Top of Selected excerpt
With your free Gmail account you get a Google account which gives you access to all the Google features for free.  Google Drive can store documents, slideshows, photos, videos, and much more and has many features. You get a fairly large storage space for free and can pay for more, if you want it. This Freeware Corner article is about how to use Google Drive in your Google Account to Optical Character Recognize (OCR) Portable Document Format (pdf) files so they become searchable.  This means adding the text layer to the image layer of the pdf.

GOOGLE DRIVE

You get to Google Drive by going to the Google page, https://www.google.com , and logging into your Google account. Then click the "tic tac toe" icon (3 rows of 3 dots) in the upper right corner of the screen. This opens a menu of all the Google programs (all free) that are included with your Google account, e.g. Google Docs ("Word"), Google Slides ("Powerpoint"), YouTube, Google Translate, Google Drive (online storage), and several others. Google Drive is the icon that looks like a ribbon folder into a triangle. Click on it and you are in Google Drive. In the left panel is a menu with items like "+ New," MyDrive, Print, Shared Drives, Storage, and more. It defaults to MyDrive which is your storage area.

MYDRIVE

In MyDrive you can upload files or folders and edit them.  You see the file and folder names there. To set up a new folder or upload a folder or a file, click on the "+ New" icon. I've found it helps to have folders set up in MyDrive so I can upload files, into them to keep things organized.  You can upload documents, photos, videos, etc., and you can move these around in MyDrive to organize them by drag-and-drop. When uploading files or folders, it may take several minutes, if it is large, and there is a size limit, but that hasn't ever been a problem for me. Uploading files from your computer usually takes longer than downloading files since most Internet Service Providers (the company that connects you to the internet) have much slower upload than download speeds. To check your your download and upload speeds go to the free website https://www.speedtest.net/ . I just checked my internet speeds with this website, Ookla, and my download speed is nearly 30 times faster than my upload speed. So uploading usually takes much longer than downloading, especially if the file or folder is large.  But, once you have files in Google Drive, they are available to you on any device and location where you can get to the internet. Here is a screenshot of my MyDrive so you can see what it looks like. (BTW, the colors are reversed since white-on-black is much easier for me to read with my poor eyesight now.)
Bottom of Selected excerpt
Exercise description >> List every item that the article on Google Drive names as being in the left panel menu, leaving out the closing "and more".
Top of Information supplied
0.3389, 0.0145], ["C", 0.6665, 0.6733, 0.0127], ["C", 0.8332, 0.0034, 0.0125], ["C", 0.6671, 0.1725, 0.0134], ["C", 0.8353, 0.5048, 0.0136], ["C", 0.998, 0.8383, 0.0137], ["C", 0.0007, 0.3357, 0.014], ["Si", 0.1664, 0.667, 0.055], ["Si", 0.3325, 0.9995, 0.0554], ["Si", 0.1666, 0.1675, 0.0552], ["Si", 0.3344, 0.5015, 0.0544], ["Si", 0.5002, 0.8345, 0.0552], ["Si", 0.5007, 0.3347, 0.0553], ["Si", 0.6665, 0.668, 0.0546], ["Si", 0.8331, 0.0001, 0.0545], ["Si", 0.6668, 0.1677, 0.055], ["Si", 0.8337, 0.5008, 0.055], ["Si", 0.9995, 0.8343, 0.055], ["Si", 0.0, 0.3336, 0.0553], ["C", 0.1667, 0.5, 0.0688], ["C", 0.3333, 0.8333, 0.0688], ["C", 0.1667, 1.0, 0.0688], ["C", 0.3333, 0.3333, 0.0688], ["C", 0.5, 0.6667, 0.0688], ["C", 0.5, 0.1667, 0.0688], ["C", 0.6667, 0.5, 0.0688], ["C", 0.8333, 0.8333, 0.0688], ["C", 0.6667, 1.0, 0.0688], ["C", 0.8333, 0.3333, 0.0688], ["C", 0.0, 0.6667, 0.0688], ["C", 0.0, 0.1667, 0.0688], ["Si", 0.1667, 0.5, 0.1103], ["Si", 0.3333, 0.8333, 0.1103], ["Si", 0.1667, 1.0, 0.1103], ["Si", 0.3333, 0.3333, 0.1103], ["Si", 0.5, 0.6667, 0.1103], ["Si", 0.5, 0.1667, 0.1103], ["Si", 0.6667, 0.5, 0.1103], ["Si", 0.8333, 0.8333, 0.1103], ["Si", 0.6667, 1.0, 0.1103], ["Si", 0.8333, 0.3333, 0.1103], ["Si", 0.0, 0.6667, 0.1103], ["Si", 0.0, 0.1667, 0.1103], ["C", 0.1667, 0.6667, 0.1241], ["C", 0.3333, 0.0, 0.1241], ["C", 0.1667, 0.1667, 0.1241], ["C", 0.3333, 0.5, 0.1241], ["C", 0.5, 0.8333, 0.1241], ["C", 0.5, 0.3333, 0.1241], ["C", 0.6667, 0.6667, 0.1241], ["C", 0.8333, 0.0, 0.1241], ["C", 0.6667, 0.1667, 0.1241], ["C", 0.8333, 0.5, 0.1241], ["C", 0.0, 0.8333, 0.1241], ["C", 0.0, 0.3333, 0.1241], ["Si", 0.1667, 0.6667, 0.1654], ["Si", 0.3333, 0.0, 0.1654], ["Si", 0.1667, 0.1667, 0.1654], ["Si", 0.3333, 0.5, 0.1654],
Bottom of Information supplied
Answer to this problem >>
- + New
- MyDrive
- Print
- Shared Drives
- Storage